The Dragados-led project team decided that no off-the-shelf software could handle the project data and reporting requirements of the Ohio Dept. of Transportation. It hired quality oversight consultant CH2M to custom-develop the Construction Quality Records System (CQRS), a tool for use with CH2M’s existing CH2Mobile data collection system to document and track how observed work conforms to contract requirements, says Bryan Parsell, the firm’s construction services project manager.
“It is difficult to claim something is nonconforming unless you can … provide objective evidence,” Parsell says. CQRS is built on base maps from GIS software vendor Esri.

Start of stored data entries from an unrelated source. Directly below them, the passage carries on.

First-principles data

DFT-PBEsol gives a thin (10-10)-oriented layer of Ag2CrO2 (~10 Å thick) a net magnetic moment μ of 0.52 Bohr magnetons per atom.

DFT-HSE06 gives a thin (010)-oriented layer of gadolinium monosilicide (~8 Å thick, outermost Gd replaced by Ti) a net magnetic moment μ of 2.01 Bohr magnetons per atom.

DFT-r2SCAN predicts that AgCrTe2(11-20) (R-3m) (d_slab = 7.9 Å) has a net magnetic moment μ of 0.75 Bohr magnetons per atom.

SOGGA gives CoPd2 (I4/mmm) a net magnetic moment μ of 0.89 Bohr magnetons per atom.

vdW-DF2 predicts that the (010) surface of sanguite (KCuCl3) (P21/c) (13.7 Å film) (remark: not the ground state) has a net magnetic moment μ of 0.20 Bohr magnetons per atom.

DFT-PBEsol gives silver nickelate(100) (C2/m) (d_slab = 10.4 Å) a net magnetic moment μ of 0.15 Bohr magnetons per atom.

PBEsol+SOC gives Eu2O2S (P-3m1) a net magnetic moment μ of 2.38 Bohr magnetons per atom.

DFT-PBEsol predicts that Ca4MnHgO6 (C2/m) has a net magnetic moment μ of 0.41 Bohr magnetons per atom.

SOGGA gives MnGaAl2 (I4/mmm) a net magnetic moment μ of 0.48 Bohr magnetons per atom.

DFT-r2SCAN gives Al2InMnS8Zn2 (C2/m) a net magnetic moment μ of 0.29 Bohr magnetons per atom.

HISS predicts that the (100) surface of BaY2NiO5 (Immm) (3.7 Å film) (remark: not the ground state) has a net magnetic moment μ of 0.22 Bohr magnetons per atom.

HLE16 gives BaFeO6Te(11-20) (P312) (d_slab = 5.1 Å) a net magnetic moment μ of 0.44 Bohr magnetons per atom.

DFT-PBEsol gives CoIr2Pt(11-20) (R3m) (d_slab = 8.1 Å) a net magnetic moment μ of 0.49 Bohr magnetons per atom.

PBEsol+SOC predicts that cerium niobate (C2/c) has a net magnetic moment μ of 0.16 Bohr magnetons per atom.

DFT-r2SCAN predicts that the (10-10) surface of CoPt3 (R-3m) (7.8 Å film) has a net magnetic moment μ of 0.78 Bohr magnetons per atom.

r2SCAN+rVV10 gives wolframite-type iron tungstate a net magnetic moment μ of 0.67 Bohr magnetons per atom.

First-principles data

According to r2SCAN meta-GGA, orthorhombic Gd3Si2O8Br (space group No. 46) has a density of 6.16 g/cm³, an energy above competing phases of 0 meV/atom and a cohesive energy of 6.63 eV/atom. At the r2SCAN meta-GGA level, hexagonal cesium cobalt germanide (CsCo24Ge26) (space group No. 191) shows a density of 7.51 g/cm³, an energy above competing phases of 56 meV/atom, a cohesive energy of 4.27 eV/atom and a states at Fermi level of 0.36 per eV per atom. According to HSE06 hybrid DFT, monoclinic cadmium tin selenide (Cd14SnSe16) (space group No. 8) has a theoretical band gap of 1.24 eV. According to HSE06 hybrid DFT, rhombohedral CeSc6In9(BO3)16 (space group No. 148) (remark: the magnetic order is undecided) has a largest atomic moment of 0.94 μB and a magnetisation of 0.01 T.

First-principles data

tetragonal lanthanum magnesium cobalt antimonide (La₂MgCoSb) in No. 123 was studied in r²SCAN+rVV10, where its shear modulus equals 37.0 GPa, its Young's modulus equals 92.1 GPa, its Poisson ratio equals 0.24, its density equals 6.16 g/cm³, its hydrostatic bulk modulus equals 59.9 GPa and its universal anisotropy index equals 0.13.
Within HSE06 hybrid DFT, monoclinic silver zinc fluoride (AgZnF₄) in No. 14 is found to have a calculated least direct gap of 2.78 eV.
Within r2SCAN meta-GGA, rhombohedral zirconium titanium selenide (ZrTi₃Se₆) in No. 148 is found to have a mean Bader charge (Zr) of 1.85 e, a mean Bader charge (Ti) of 1.57 e and a mean Bader charge (Se) of -1.09 e.
monoclinic potassium molybdenum oxide (K₂MoO₄) in No. 12 was studied in r²SCAN shifted to the HSE06 gap, where its onset of direct absorption at 1 per μm equals 6.03 eV, its calculated onset above band gap equals 0.16 eV, its onset of direct absorption at 10 per μm equals 6.13 eV, its direct absorption at 589 nm equals 0.00 per μm and its efficiency of an ideal solar cell 0.5 μm thick by direct absorption equals 0.0 %.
Calculated properties

cubic quadruple perovskite CaMn$_7$O$_{12}$; LDA (remark: not the ground state); density of states within about 0.4 eV of the Fermi energy: 0.452 states/eV per atom; electron spin polarization in an energy window around E$_F$: -15.84 %; maximum local spin moment: 3.731 Bohr magnetons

Computed values

| Compound | System | Method | Remark | Energy gain on adsorption of an isolated atom, E(slab) + E(free atom) − E(adatom/slab) [eV] |
|---|---|---|---|---|
| single Ru adatom on Ru(0001), with a full layer of H in fcc hollows | adsorbate–surface reactions permitted | r²SCAN+rVV10 | this method missed its lab check; it reacts with the surface, and a lower structure may well be missing | 3.89 |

Simulation summary

Si11As6H6F4 (space group P3, trigonal) by r2SCAN -> ε_s 7
CaIn4Pb4 (space group I4/mmm, tetragonal), (001) surface plane by r2SCAN -> E_vac − E_F 3.8 eV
{"compound": "α-cristobalite SiO2(101) with 4.9 single Si-OH groups per nm²", "system": "reaction O-Hf(C5H5)(NMe2)2* + O3 → O-Hf(NMe2)2(C5H5O3)* (oxidant's insertion; following O-H* + HfCp(NMe2)3 → O-Hf(C5H5)(NMe2)2* + HNMe2; the grafted Hf is bonded to one O of the surface), cell cross-section 1.63 nm² parallel to the surface", "method": "r2SCAN+rVV10", "Bader charge of the reacting Hf atom at the transition state [e]": 2.39}
{"compound": "amorphous HfO2 with 6.7 OH/nm²", "system": "reaction MoCl5 → MoCl4* + Cl* at a full inhibitor layer of (dimethylamino)trimethylsilane (bound by SiMe3(NMe2) + H* → SiC3H9* + C2H7N; 2.5 per nm²), cell footprint 1.19 nm²", "method": "r2SCAN+rVV10", "remark": "one patch of a glass that a learned potential made", "Bader charge of the reacting Hf atom at the transition state [e]": 2.70, "Bader charge of the reacting O atom at the transition state [e]": -1.18, "Bader charge of the reacting Mo atom at the transition state [e]": 2.15, "Bader charge of the reacting Cl atom at the transition state [e]": -0.71}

Calculated properties

We ran DFT (r2SCAN) on Li2C12ICl (P3) and found that its formation energy is -0.41 eV/atom. We ran r²SCAN+U on 4H-MnBaO3 and found that its spin polarisation of the current along its most favourable direction is 0.0 %, its largest altermagnetic splitting between spin-up and spin-down bands is 0.00 eV, its average AM spin splitting is 0.000 eV and its stabilization energy of the best altermagnetic state over the best non-altermagnetic state is -48.5 meV per magnetic atom.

Compound  Space group  System  Method  Remark  Result
SnCdCu2Te4  Aem2, no. 39  -  rev-vdW-DF2  doubtful: it includes the strain energy of another functional's geometry  energy relative to the ordered I-42m structure 39.60 meV/atom
BiGaRbH  P3m1, no. 156  -  MACE-MPA-0 (machine-learned potential)  -  Hill shear modulus 8.99 GPa; aggregate Young's modulus Y (VRH) 23.65 GPa; C11 44.69 GPa; C12 17.58 GPa; C13 13.04 GPa; C33 24.89 GPa
W2VTa  Fm-3m, no. 225  -  HSE06  -  volume 15.6 Å3/atom
CrMnAl  I4mm  -  MACE-MPA-0 (machine-learned potential)  -  volume 12.2 Å3/atom
Al4PtNiIr4Mn2Nb4  I-42m, no. 121  -  MACE-MPA-0 (machine-learned potential)  without LO-TO splitting  highest-frequency Γ mode without LO–TO splitting 321 cm^-1
LaGaH4F2  I4/mmm  -  HSE06  -  electron effective mass m* 0.85 mₑ
UPt4B  P6/mmm  +0.5% biaxial strain in the (11-20) plane  LDA  -  theoretical energy band gap 0.00 eV
PdMn3Ti4  P4/mmm, no. 123  -0.8% strain applied along the [110] axis  r2SCAN  doubtful  volume 14.0 Å3/atom
TlSc2RbSe4  P-6m2, no. 187  at the lattice parameters of RbY2TlSe4  WC  -  direction-averaged hole mass m_h (harmonic mean) 0.589 mₑ
Sn2Ge3Se2Te3  R-3m, no. 166  -  r2SCAN  -  unit cell dimension a 4.227 angstrom; length of lattice vector c 52.05 angstrom; density 6.162 g cm⁻³; average nearest-neighbor distance 2.970 angstrom
C2F3N  Cmc21  at 3 GPa  r2SCAN  -  theoretical energy band gap 7.43 eV
GaVGe  P3_112, no. 151  at the lattice parameters of VSiGe  PBEsol  -  average nearest-neighbor distance 2.525 angstrom; ⟨d_NN⟩ (Ga site, 10-fold coordination) 2.622 angstrom
Ti2Ir2Co2ZnAl  P-4m2  -  r2SCAN  -  C13 169.3 GPa; C33 259.8 GPa; C44 126.2 GPa; largest on-site spin moment 1.094 μ_B; Hill-averaged Poisson ratio 0.317; polycrystalline P-wave velocity 5.393 km/s
CdLi4N2  C2/m, no. 12  -  HSE06  doubtful  electron effective mass m* 0.56 mₑ
Fr5BrClI3  P1, no. 1  Cm ordered phase, 37% dissimilar pairs  r2SCAN  -  unit cell dimension a 5.431 angstrom; b-axis lattice constant 9.378 angstrom; length of lattice vector c 12.12 angstrom; density 4.748 g cm⁻³; average nearest-neighbor distance 3.749 angstrom
Ni2Se3  Cmcm, no. 63  -  r²SCAN+rVV10  -  median photon energy of the optical transitions 2.071 eV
{"compound": "Cu2SiTe3", "space_group": "Cc", "method": "r²SCAN", "total magnetic moment per atom [μB per atom]": 0.00}
{"compound": "K2PtBr4 (potassium bromoplatinite)", "space_group": "P4/mmm", "method": "r²SCAN", "total magnetic moment per atom [μB per atom]": 0.00}
{"compound": "Fe5Ir7", "space_group": "Cmmm", "method": "r²SCAN", "total magnetic moment per atom [μB per atom]": 0.18}
{"compound": "SiS2 (silicon(IV) sulfide)", "space_group": "P42/mnm", "method": "r²SCAN", "total magnetic moment per atom [μB per atom]": 0.00}
{"compound": "LaTiSbO6", "space_group": "P312", "method": "r²SCAN", "total magnetic moment per atom [μB per atom]": 0.00}
{"compound": "CsCl-type terbium monoantimonide", "method": "r²SCAN", "remark": "4f moments left out", "total magnetic moment per atom [μB per atom]": 0.00}
{"compound": "Pb(OH)I", "space_group": "Pnma", "method": "r²SCAN", "total magnetic moment per atom [μB per atom]": 0.00}
{"compound": "Ti4Ta3Ni", "space_group": "Im-3m", "method": "r²SCAN", "total magnetic moment per atom [μB per atom]": 0.00}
1. orthorhombic Cs2KRbSeS (space group I212121, No. 24): AM05 (remark: doubtful: it includes the strain energy of another functional's geometry) mixing enthalpy with respect to P-4m2 Cs2KRbS2 and P-4m2 Cs2KRbSe2 2.061 meV/atom
2. orthorhombic Cs4K2Rb2Se3S (space group Fmm2, No. 42): r2SCAN+rVV10+SOC (remark: doubtful: it includes the strain energy of another functional's geometry) mixing enthalpy with respect to P-4m2 Cs2KRbS2 and P-4m2 Cs2KRbSe2 1.514 meV/atom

Simulation summary

At the DFT (PBEsol) level, Rb<sub>3</sub>NbO<sub>8</sub> (space group I-42m) shows an average electron effective mass of 2.00 mₑ.

At the rev-vdW-DF2 level, Hf2Ti2SnS10 (space group C2/m) (+1.6% biaxial strain in the (100) plane) shows an average electron effective mass of 0.69 mₑ.

At the r2SCAN meta-GGA level, Ca<sub>2</sub>Lu<sub>2</sub>O<sub>5</sub> (space group P4/mmm) shows an average electron effective mass of 0.40 mₑ.

According to r²SCAN+D3(BJ)-ATM, C<sub>8</sub>H<sub>5</sub>ClN<sub>4</sub> (space group P-1) (at p = 3 GPa) has an average electron effective mass of 1.33 mₑ.

At the AM05 level, CsCl-type CaO shows an average electron effective mass of 0.58 mₑ. In experiments on CaO (phase not stated), the electron mass is 0.5 m_e (700 K, Hall mobility).

According to r²SCAN+D3(BJ), HfNF (space group R-3m) has an average electron effective mass of 0.95 mₑ.

At the DFT (PBEsol) level, BaSrTi2O6 (space group P4/mmm) (on the lattice of BaSrZr2O6) (remark: doubtful) shows an average electron effective mass of 0.65 mₑ.

At the vdW-DF-cx level, PSF3 (space group Pmn21) (at 4 GPa) shows an average electron effective mass of 1.30 mₑ.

When nonconforming work is identified, the tool logs and tracks the issue. Personnel can use mobile devices to collect data, including marked-up photos tagged to stations and offsets. Submitted information is saved to the cloud and a secure CH2M server in Denver. The mobile data collection system works online or offline, but connectivity is assured by the project’s 16-mile-long, solar-powered WiFi network.
The information is shared via a browser from CH2M servers. When the database is updated, any impacted mobile form lookup lists are pushed out to inspectors’ devices. Form submissions have associated geolocations, so data can be displayed on a map. The project’s more than 900 assets have associated GIS shapefiles, which lets their status be displayed on color-coded maps. “Since all collected data has been associated to a GIS shape, you can graphically display the results, which is pretty cool,” Parsell says.
The team’s quality control group must provide evidence that 100% of the work is conforming. The system is expected to support the P3 through its 35-year maintenance obligation.
David Yardy, a CH2M software architect who helped develop CQRS, says CH2Mobile is used on 30 other CH2M projects, and tools similar to CQRS can be built for it to be used for many kinds of data tracking.